Leaks: Easterly points out that knowledge leaks, in other words, it is transferable from one person to another. He gives the example of Noorul Quader who opened an apparel manufacturing plant in Bangladesh. He initially partnered with a company from South Korea that could provide him with the necessary technical knowledge to open a successful business. He learned how to obtain credit, how to work through the political system to reduce taxation, and how to produce the apparel itself. Mr. Quader’s company began to employee large numbers of Bangladeshis who in turn learned what he had learned from the Koreans and opened up their own companies. Within a decade the apparel business had become a multi-billion dollar exporting sector of the Bangladeshi economy. This story demonstrates the principle that knowledge leaks. Easterly writes that “useful knowledge about how to produce things at a low cost – that is, how to get rich – is hard to keep secret. People have a high incentive to observe what you are doing. People who work with you have a high incentive to leave and do what you were doing to get rich” (p. 150).

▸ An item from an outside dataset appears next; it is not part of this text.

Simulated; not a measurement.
{"material": "amorphous Si₁₅Se₈₅", "family": "infrared chalcogenide glasses", "design": {"base": "Se", "second": "Si", "second_percent": 15, "third": null, "third_percent": 0, "fourth": null, "fourth_percent": 0}, "nominal_atomic_percent": {"Se": 85.0, "Si": 15.0}, "method": "One cell of this glass, which learned potentials quenched from the melt and DFT then relaxed. One cell's values scatter about the glass's. The melts were cooled under a load, which was chosen to bring six trial glasses near their measured densities. So fast a quench leaves more disorder than a real glass has, and the composition may really crystallise or unmix. VASP then calculated the cells in r²SCAN+rVV10 at one k-point, without spin. A cell counts as relaxed if no force is over 0.15 eV/Å. A learned potential proposes how the ions follow a strain or a field, and directions in which it slides are pinned. That can leave one cell's modulus a fifth too high. The moduli are Voigt's averages, an upper bound. Neighbours are counted within 0.4 Å of the sum of their covalent radii but not across four-membered rings, and their means are over the atoms. The mean bond length averages each kind of bond's median. The formation energy is from the elements' crystals and molecules, whose runs had their own cutoff and k-meshes, with no correction. The electrons' responses are plain r²SCAN's. The spectrum is of independent electrons on a finer mesh, with the empty bands raised by HSE06's shift. Tauc's line is fitted where α is 100,000 to 400,000 per cm. The index is at 1550 nm, from that spectrum alone. The index leaves out the defects' absorption, below the Tauc gap or under 0.25 eV in r²SCAN. A nearly gapless cell's index can be a fifth from the others'.", "check_against_measurements": {"summary": "Against measurements on chalcogenide films and glasses, this method's mean error, and its root-mean-square error in a change, were: density 3% low and 4% (32 cases, and 1 with no value); Young's modulus 14% low and 20% (32 cases); index 7% high and 11% (18 cases); dielectric constant κ 4% high and 24% (8 cases, and 2 with no value); Tauc gap 22% low and 29% (27 cases). Over amorphous materials of all sorts, they were 1% high and 2% for 50 bond lengths, and 1% high and 13% for 53 coordination numbers. Between like materials the Tauc gap did no better than predicting no change. There were too few cases to judge dielectric constant κ. No formation energy or thermal conductivity was compared.", "properties": {"density": {"bar": "met", "least_change_taken_as_resolved": "10%"}, "Young's modulus": {"bar": "missed, with an error in a change of 20%, against a bar of 13% and 44% for predicting no change", "least_change_taken_as_resolved": "22%"}, "refractive index": {"bar": "missed, with an error in a change of 11%, against a bar of 3.5% and 22% for predicting no change", "least_change_taken_as_resolved": "13%"}, "mean bond length": {"bar": "missed, with an error in a change of 2.7% among films, against a bar of 2% and 22% for predicting no change", "least_change_taken_as_resolved": "4%"}, "mean coordination number": {"bar": "missed, with an error in a change of 13% (15% among films), against a bar of 10% and 69% for predicting no change", "least_change_taken_as_resolved": "17%"}}, "failed": {"Tauc gap, between like materials": "an error in a change of 29%, against a bar of 9% and 24% for predicting no change"}}, "atoms_in_the_cell": {"Se": 85, "Si": 15}, "density_g_per_cm3": 3.797, "youngs_modulus_gpa": 11.401, "mean_coordination": 2.3, "mean_bond_length_angstrom": 2.322, "formation_energy_ev_per_atom": -0.135, "bulk_modulus_gpa": 9.421, "shear_modulus_gpa": 4.391, "failures": [], "structure_from_the_learned_potential": {"cubic_cell_side_angstrom": 14.511, "positions_angstrom": {"Se": [[11.011, 3.008, 7.201], [7.767, 3.443, 0.354], [8.239, 8.509, 2.508], [11.343, 6.909, 10.068], [12.593, 5.292, 2.483], [1.752, 1.078, 0.134], [6.84, 6.611, 5.216], [5.255, 10.4, 12.286], [5.667, 12.095, 5.302], [11.815, 13.631, 5.452], [6.366, 9.79, 5.369], [2.973, 6.018, 5.856], [10.457, 5.675, 5.016], [11.308, 11.928, 11.568], [8.19, 13.292, 10.713], [9.528, 3.559, 5.467], [2.199, 2.592, 7.727], [11.144, 4.741, 10.852], [4.314, 4.606, 1.495], [13.98, 4.909, 6.25], [8.375, 6.524, 12.862], [10.522, 10.238, 0.194], [5.672, 3.877, 7.385], [12.926, 12.67, 3.588], [1.757, 2.984, 4.234], [9.108, 11.547, 3.753], [4.134, 2.576, 4.391], [1.348, 8.918, 12.074], [3.435, 10.576, 6.963], [4.657, 4.487, 13.726], [9.992, 0.144, 2.346], [2.655, 11.91, 10.32], [2.105, 2.846, 11.398], [5.433, 1.191, 11.517], [13.866, 11.777, 8.775], [8.238, 0.366, 5.512], [8.597, 11.748, 7.592], [11.234, 14.364, 8.704], [6.495, 7.044, 1.816], [8.547, 10.56, 13.473], [13.463, 9.873, 5.395], [0.494, 7.312, 3.197], [2.069, 12.36, 6.665], [10.018, 8.858, 6.199], [11.39, 8.249, 12.111], [8.332, 2.026, 9.299], [3.504, 9.273, 2.715], [1.779, 5.928, 9.482], [4.143, 11.481, 2.371], [7.157, 11.69, 0.492], [0.66, 8.22, 5.446], [1.868, 14.021, 1.877], [14.087, 0.013, 11.076], [4.991, 11.242, 10.155], [10.148, 8.119, 1.185], [12.877, 13.706, 0.061], [14.08, 6.267, 13.648], [13.47, 1.696, 2.468], [14.367, 10.696, 12.536], [12.906, 3.338, 9.931], [5.122, 3.878, 9.678], [12.079, 8.986, 3.7], [8.48, 6.213, 8.309], [13.014, 2.683, 6.084], [4.881, 8.042, 12.14], [4.685, 2.317, 2.183], [5.63, 14.285, 8.024], [5.099, 13.967, 13.066], [5.126, 7.604, 8.41], [13.406, 2.847, 13.399], [10.577, 1.155, 12.203], [8.946, 4.704, 1.896], [6.995, 13.966, 0.028], [11.059, 3.537, 1.99], [8.529, 4.19, 12.758], [1.401, 7.766, 14.076], [2.446, 4.661, 12.857], [2.657, 12.141, 0.685], [4.739, 8.284, 0.924], [14.438, 5.003, 1.059], [13.838, 9.019, 2.127], [1.913, 9.071, 8.175], [6.858, 7.211, 11.202], [12.869, 9.639, 9.109], [2.32, 13.565, 8.802]], "Si": [[7.141, 13.23, 6.69], [12.688, 1.75, 11.558], [9.779, 13.621, 4.382], [14.004, 1.167, 0.298], [8.513, 10.489, 5.688], [2.824, 3.886, 9.499], [6.834, 0.393, 9.875], [12.556, 10.021, 11.321], [9.674, 0.453, 10.241], [8.908, 6.859, 6.162], [12.557, 13.122, 10.076], [1.602, 4.181, 6.174], [6.409, 6.023, 7.382], [2.975, 7.064, 7.921], [12.246, 14.294, 2.167]]}}, "structure_relaxed_by_dft": {"cubic_cell_side_angstrom": 14.612, "positions_angstrom": {"Se": [[11.17, 2.858, 7.155], [7.993, 3.738, 0.201], [8.294, 8.624, 2.511], [11.607, 6.903, 9.99], [12.742, 5.332, 2.564], [1.704, 0.861, 0.005], [6.889, 6.675, 5.294], [5.116, 10.547, 12.446], [5.822, 12.263, 5.254], [11.929, 13.78, 5.538], [6.41, 9.944, 5.391], [2.92, 6.05, 5.947], [10.514, 5.732, 5.173], [11.376, 11.921, 11.639], [8.251, 13.419, 10.882], [9.626, 3.577, 5.555], [2.185, 2.621, 7.827], [11.207, 4.69, 10.38], [4.375, 4.612, 1.471], [14.05, 4.84, 6.2], [8.237, 7.111, 13.054], [10.566, 10.186, 0.087], [5.661, 3.925, 7.449], [13.006, 12.792, 3.673], [1.813, 2.975, 4.312], [9.273, 11.648, 3.874], [4.2, 2.518, 4.338], [1.343, 8.921, 12.123], [3.456, 10.578, 7.137], [4.776, 4.568, 13.813], [10.066, 0.204, 2.477], [2.615, 12.06, 10.362], [2.126, 2.916, 11.534], [5.491, 1.207, 11.643], [13.97, 11.881, 8.855], [8.338, 0.371, 5.674], [8.631, 11.798, 7.704], [11.289, 14.423, 8.825], [6.585, 7.094, 1.923], [8.586, 10.572, 13.508], [13.511, 9.966, 5.367], [0.487, 7.398, 3.241], [2.078, 12.323, 6.693], [10.053, 8.902, 6.244], [11.532, 8.203, 12.078], [8.377, 2.006, 9.351], [3.546, 9.251, 2.614], [1.77, 5.946, 9.593], [4.265, 11.449, 2.305], [7.275, 11.76, 0.483], [0.568, 8.298, 5.497], [1.886, 13.934, 1.772], [14.136, 14.569, 11.222], [5.016, 11.538, 10.367], [10.136, 8.089, 1.139], [12.806, 13.766, 0.099], [14.09, 6.299, 13.796], [13.628, 1.65, 2.445], [14.469, 10.714, 12.561], [13.102, 3.253, 9.969], [5.126, 3.91, 9.744], [12.156, 9.063, 3.67], [8.444, 6.286, 8.432], [13.136, 2.606, 5.944], [4.703, 8.216, 12.108], [4.584, 2.279, 2.103], [5.671, 14.282, 8.164], [5.186, 14.144, 13.28], [5.09, 7.655, 8.449], [13.546, 2.805, 13.522], [10.642, 1.259, 12.278], [9.074, 4.709, 2.04], [7.146, 14.034, 0.046], [11.168, 3.593, 2.15], [8.894, 4.861, 12.956], [1.33, 7.788, 14.14], [2.58, 4.787, 12.918], [2.889, 12.158, 0.541], [4.81, 8.215, 0.897], [14.541, 5.011, 1.081], [13.944, 9.076, 2.12], [1.925, 9.105, 8.351], [6.751, 7.47, 11.258], [12.922, 9.768, 9.091], [2.278, 13.654, 8.778]], "Si": [[7.21, 13.31, 6.784], [12.785, 1.751, 11.67], [9.873, 13.75, 4.501], [14.066, 1.054, 0.276], [8.574, 10.581, 5.776], [2.817, 3.912, 9.595], [6.878, 0.382, 9.992], [12.668, 10.031, 11.339], [9.735, 0.47, 10.346], [8.932, 6.912, 6.293], [12.622, 13.175, 10.191], [1.601, 4.179, 6.233], [6.397, 6.077, 7.45], [2.935, 7.086, 8.008], [12.311, 14.401, 2.232]]}}, "run_times": ["melt and quench on a learned NEP in LAMMPS, and an anneal on PET-MAD-S 1.6, 6 runs (100 atoms): 1,181 to 1,226 s each on 4 vCPUs (AMD EPYC).", "r²SCAN+rVV10 relaxation in VASP, 6 runs (100 atoms): 349 to 1,732 s each on 16 vCPUs (AMD EPYC, Intel Xeon).", "r²SCAN response to a field in VASP, 3 runs (100 atoms): 1,344 to 3,631 s each on 16 vCPUs (AMD EPYC, Intel Xeon).", "r²SCAN+rVV10 force constants in VASP, 3 runs (100 atoms): 636 to 708 s each on 16 vCPUs (AMD EPYC).", "r²SCAN+rVV10 elastic constants in VASP, 5 runs (100 atoms): 890 to 1,360 s each on 16 vCPUs (AMD EPYC, Intel Xeon).", "HSE06 levels in VASP, 4 runs (100 atoms): 193 to 267 s each on 16 vCPUs (AMD EPYC, Intel Xeon).", "r²SCAN optical spectrum in VASP, 4 runs (100 atoms): 373 to 891 s each on 16 vCPUs (AMD EPYC, Intel Xeon).", "r²SCAN response to a field in VASP, with no result: 6,404 s on 16 vCPUs (AMD EPYC).", "r²SCAN+rVV10 elastic constants in VASP, with no result: 1,311 s on 16 vCPUs (AMD EPYC)."]}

Another property of knowledge is that it builds on prior knowledge and becomes ever more valuable as it increases. “A new idea is worth more to the society the more the society already knows. This property of knowledge means that there are increasing returns to investment in knowledge” (p. 150). It also means, unfortunately, that countries with a pre-existing base of knowledge are more capable of producing more knowledge and therefore become richer while those countries with a low base of knowledge will be less capable of increasing it.
Matches: In the production of goods or in ...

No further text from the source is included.